In the notes on user mode and privilege separation, which register points to the Global Descriptor Table?

▶ Page extract:
☆ ☆ ☆ ☆

User mode

Privilege separation

Operating system’s task:

• safe and efficient multiplexing of system resources to competing apps
• CPU provides management and safety via privileged instructions
• OS uses this to manage user apps

Privilege separation on x86:

• 4 rings: 0 (kernel), 1, 2, 3 (user processes)

• segmentation:

  • memory divided into several segments
  • each pointer deref has segment associated with it:
    • coe pointer: CS (code segment)
    • heap pointer: data segment (DS)
    • local variable pointer: stack segment (SS)
  • x86_64 pretends not to have segments – all segments point to same memory, more or less
    • but, low-order 2 bits of CS register determine current ring

• switching x86 rings

  • no instruction to set CS irectly
  • traditional way is using interrupts:
    • user → kernel
      • interrupt CPU (int instruction)
      • CPU switches to interrupt handler in kernel
    • kernel → user
      • kernel interrupt handler returns (iret instruction)
      • CPU restores user mode state, including CS

• Global Descriptor Table

  • defines segments, among other things
  • code segment is an offset into GDT, so is data segment
  • GDTR register points to GDT
  • 64-bit GDT entries (crossed out parts are legacy):
    • DPL: descriptor privilege level. Which rings can access the segment.

  

• Address spaces and user processes:

  • different page tables create different address spaces
  • address spaces isolate processes from each other
  • most modern OSes provide a one-to-one mapping between address spaces and user processes

Security

Meltdown (rogue data cache load):

• bypasses supervisor bit
• when CPU tries to read data that it can’t read, it will fault
• modern CPUs speculate on what might happen after an operation
• CPU speculates on the read, generates fault only later, so the data will be in the cache
• you end up with arbitrary kernel reads from user mode
• Kernel page table isolation:
  • kernel just isn’t mapped into app address space, except for a small area for interrupt handlers
  • kernel has its own address space
  • but it impacts performance: switch page tables, flush TLB, etc.

☆ ☆ ☆ ☆

▶ Collected material:
["Ge", 0.6256, 0.8765, 0.0401], ["Ge", 0.8778, 0.6303, 0.0456], ["Ge", 0.0145, 0.2208, 0.9977], ["Ge", 0.2529, 0.069, 0.992], ["Ge", 0.025, 0.7487, 0.0098], ["Ge", 0.2257, 0.5238, 0.0049], ["Ge", 0.5417, 0.2349, 0.0027], ["Ge", 0.7382, 0.0152, 0.9963], ["Ge", 0.5278, 0.7274, 0.998], ["Ge", 0.7477, 0.5195, 0.0004], ["O", 0.6394, 0.1283, 0.9814], ["Ga", 0.4957, 0.68, 0.7418], ["O", 0.8268, 0.8161, 0.4725], ["Al", 0.7018, 0.4669, 0.7481], ["O", 0.1135, 0.2962, 0.5861], ["O", 0.9271, 0.2669, 0.957], ["O", 0.9082, 0.4042, 0.8775], ["O", 0.5549, 0.4847, 0.5802], ["N", 0.0788, 0.5482, 0.602], ["O", 0.9679, 0.0575, 0.891], ["Al", 0.0536, 0.4074, 0.8528], ["N", 0.4215, 0.9541, 0.5598], ["O", 0.3204, 0.9344, 0.8206], ["O", 0.907, 0.3142, 0.6387], ["N", 0.9412, 0.156, 0.5224], ["Al", 0.9342, 0.8469, 0.5084], ["N", 0.3066, 0.4701, 0.546], ["O", 0.3724, 0.0804, 0.9581], ["O", 0.6622, 0.8454, 0.8023], ["Al", 0.3864, 0.7956, 0.8244], ["O", 0.0464, 0.5684, 0.8404], ["O", 0.9895, 0.9395, 0.7266], ["Al", 0.7786, 0.1394, 0.8143], ["O", 0.6868, 0.2102, 0.6605], ["N", 0.06, 0.6613, 0.7595], ["Al", 0.4209, 0.2941, 0.6455], ["Al", 0.028, 0.0972, 0.7114], ["O", 0.9733, 0.7718, 0.9588], ["Al", 0.3341, 0.3456, 0.8489], ["Ga", 0.9845, 0.9835, 0.8348], ["O", 0.4927, 0.7626, 0.8615], ["N", 0.6923, 0.4805, 0.8562], ["Al", 0.7904, 0.601, 0.8704], ["O", 0.359, 0.9798, 0.7044], ["Al", 0.5972, 0.1082, 0.861], ["Al", 0.8344, 0.4383, 0.6598], ["O", 0.1531, 0.6865, 0.6682], ["O", 0.8521, 0.3398, 0.4528], ["Al", 0.5988, 0.3146, 0.6943], ["N", 0.43, 0.4307, 0.8177], ["Al", 0.232, 0.6691, 0.7624], ["O", 0.6269, 0.6713, 0.6284], ["O", 0.2554, 0.0674, 0.6034], ["Ga", 0.1731, 0.1983, 0.6267], ["O", 0.9553, 0.5511, 0.4718], ["N", 0.126, 0.144, 0.4492], ["Al", 0.0654, 0.8341, 0.7566], ["O", 0.0659, 0.3441, 0.8051], ["O", 0.1094, 0.1333, 0.6696], ["Al", 0.3588, 0.1899, 0.4917], ["N", 0.5594, 0.9482, 0.6392], ["O", 0.2279, 0.085, 0.8939], ["O", 0.3368, 0.3149, 0.9053], ["O", 0.5216, 0.4113, 0.6581], ["O", 0.2151, 0.4526, 0.8669], ["O", 0.1018, 0.0844, 0.819], ["Al", 0.9849, 0.6822, 0.8112], ["O", 0.8148, 0.2833, 0.7994], ["Al", 0.0249, 0.636, 0.6472], ["Ga", 0.7195, 0.4429, 0.5599], ["Ga", 0.0949, 0.1108, 0.5091], ["O", 0.8674, 0.0273, 0.8025], ["O", 0.2706, 0.2273, 0.8242], ["Ga", 0.5943, 0.6161, 0.497], ["O", 0.6339, 0.0889, 0.8088], ["O", 0.305, 0.2876, 0.7475], ["O", 0.1224, 0.6357, 0.9869], ["Al", 0.8329, 0.9505, 0.7076], ["Ga", 0.5683, 0.5078, 0.8219], ["O", 0.3134, 0.8284, 0.4803], ["N", 0.6233, 0.5966, 0.7731], ["N", 0.5333, 0.7686, 0.6965], ["Al", 0.4242, 0.5613, 0.5671], ["O", 0.3468, 0.5894, 0.6135], ["O", 0.7982, 0.9607, 0.9492], ["O", 0.6406, 0.9804, 0.8866], ["Ga", 0.6142, 0.1853, 0.5192], ["N", 0.7331, 0.6009, 0.5317], ["O", 0.4613, 0.041, 0.7643], ["O", 0.4376, 0.8046, 0.7741], ["Al", 0.4385, 0.8852, 0.6748], ["O", 0.8309, 0.6716, 0.8228], ["Al", 0.048, 0.6428, 0.9313], ["Al", 0.6461, 0.809, 0.6589], ["O", 0.8709, 0.4643, 0.7557], ["O", 0.7968, 0.8634, 0.6619], ["Ga", 0.6547, 0.6937, 0.5722], ["Al", 0.8345, 0.1704, 0.6482], ["O", 0.9299, 0.554, 0.6793], ["O", 0.4652, 0.1836, 0.6095], ["O", 0.0957, 0.2898, 0.8951], ["N", 0.48, 0.5088, 0.48], ["O", 0.3407, 0.834, 0.6377], ["O", 0.4886, 0.7715, 0.9498], ["Al", 0.6025, 0.9779, 0.7719], ["Ga", 0.4037, 0.409, 0.7618], ["O", 0.4584, 0.1498, 0.8727], ["O", 0.689, 0.7132, 0.8956], ["N", 0.1267, 0.1415, 0.9681], ["Ga", 0.8383, 0.0681, 0.5546], ["Al", 0.35, 0.9556, 0.5079], ["N", 0.4703, 0.2055, 0.6904], ["O", 0.2755, 0.6832, 0.8172], ["Ga", 0.6629, 0.8449, 0.8585], ["Al", 0.3319, 0.9396, 0.7593], ["O", 0.7483, 0.476, 0.618], ["Ga", 0.5545, 0.1053, 0.6546], ["Al", 0.2924, 0.9142, 0.5956], ["Al", 0.4247, 0.4223, 0.9352], ["N", 0.7462, 0.1773, 0.8709], ["O", 0.4572, 0.2064, 0.5312], ["N", 0.256, 0.0956, 0.5213], ["Al", 0.528, 0.6861, 0.9074], ["O", 0.0323, 0.9495, 0.4835], ["Al", 0.8046, 0.0353, 0.8973], ["Al", 0.3602, 0.1507, 0.9115], ["Ga", 0.252, 0.0678, 0.838], ["O", 0.0254, 0.8352, 0.8111], ["O", 0.907, 0.6512, 0.9029], ["O", 0.2316, 0.5899, 0.4675], ["N", 0.6351, 0.1562, 0.4587], ["N", 0.9044, 0.4371, 0.5464], ["Al", 0.9241, 0.4008, 0.9315], ["O", 0.9018, 0.914, 0.555], ["O", 0.2195, 0.8249, 0.7512], ["O", 0.7002, 0.9657, 0.732], ["Al", 0.3171, 0.4817, 0.4933], ["Ga", 0.9911, 0.3987, 0.5914], ["Al", 0.8513, 0.8798, 0.6087], ["Al", 0.579, 0.9519, 0.5816], ["O", 0.4254, 0.0491, 0.4713], ["Al", 0.3729, 0.1364, 0.7295], ["O", 0.6391, 0.6225, 0.9849], ["O", 0.8794, 0.0966, 0.6921], ["O", 0.5047, 0.3209, 0.9613], ["O", 0.1697, 0.6914, 0.9048], ["O", 0.8459, 0.0537, 0.6115], ["O", 0.8099, 0.4786, 0.9547], ["Al", 0.1697, 0.212, 0.7797], ["Ga", 0.8489, 0.7994, 0.921], ["O", 0.2779, 0.3337, 0.6339], ["Al", 0.2606, 0.7043, 0.6318], ["O", 0.355, 0.5776, 0.7451], ["Ga", 0.1956, 0.6173, 0.8587], ["Ga", 0.7676, 0.3373, 0.8575], ["Ga", 0.8711, 0.3017, 0.5151], ["O", 0.5694, 0.3753, 0.7448], ["Al", 0.9437, 0.3268, 0.7729], ["Al", 0.9313, 0.5985, 0.7327], ["O", 0.9857, 0.7082, 0.5296], ["Al", 0.5997, 0.5157, 0.6299], ["O", 0.508, 0.6826, 0.543], ["O", 0.701, 0.8451, 0.585], ["O", 0.2811, 0.4545, 0.959], ["O", 0.0591, 0.4819, 0.9337], ["Ga", 0.2245, 0.45, 0.5942], ["Al", 0.1887, 0.3958, 0.9184], ["Al", 0.0875, 0.1397, 0.9101], ["O", 0.4732, 0.5448, 0.9115], ["O", 0.8366, 0.8873, 0.8744], ["O", 0.1931, 0.7869, 0.5852], ["O", 0.0299, 0.2172, 0.7467], ["N", 0.334, 0.3283, 0.4585], ["Al", 0.7339, 0.7177, 0.7817], ["O", 0.2367, 0.0812, 0.7555], ["O", 0.7274, 0.4198, 0.6972], ["Al", 0.0626, 0.7034, 0.576], ["N", 0.7133, 0.3044, 0.5304], ["Al", 0.3756, 0.1184, 0.5698], ["Al", 0.8964, 0.578, 0.5196], ["O", 0.9567, 0.7515, 0.6142], ["O", 0.6668, 0.0534, 0.55], ["O", 0.8286, 0.712, 0.7404]]}, "definitions": "The barrier for holes is the channel's valence edge less the insulator's, and that for electrons is the insulator's conduction edge less the channel's. By our own rule, the glass's valence edge passes over one filled level for every 20 anions, which in oxides usually puts it 0.2 to 0.7 eV under the highest, and with nitrogen can put it further. Its conduction edge passes over up to as many empty levels that are spread over fewer than ten atoms.", "run_times": ["r²SCAN and HSE06 on the channel's crystal in our DFT code (8 atoms): 44 s on 16 vCPUs (Intel Xeon).", "melt, quench and vibrations of the glass with PET-MAD, 6 runs (125 atoms): 2,751 to 3,594 s each on 4 vCPUs (AMD EPYC).", "r²SCAN relaxation of the glass in our DFT code, 6 runs (125 atoms): 115 to 671 s each on 16 vCPUs (AMD EPYC, Intel Xeon).", "levels of the glass in our DFT code, once with HSE06 and twice with dielectric-dependent PBE0, 6 runs (125 atoms): 242 to 431 s each on 16 vCPUs (AMD EPYC, Intel Xeon).", "melt and quench of the insulator on the channel with PET-MAD, 10 runs (261 atoms): 768 to 1,365 s each on 16 vCPUs (AMD EPYC, Intel Xeon).", "r²SCAN relaxation of the stack in our DFT code, 10 runs (261 atoms): 346 to 709 s each on 16 vCPUs (Intel Xeon)."]}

☆ ☆ ☆ ☆

▶ Response to this task: The GDTR register.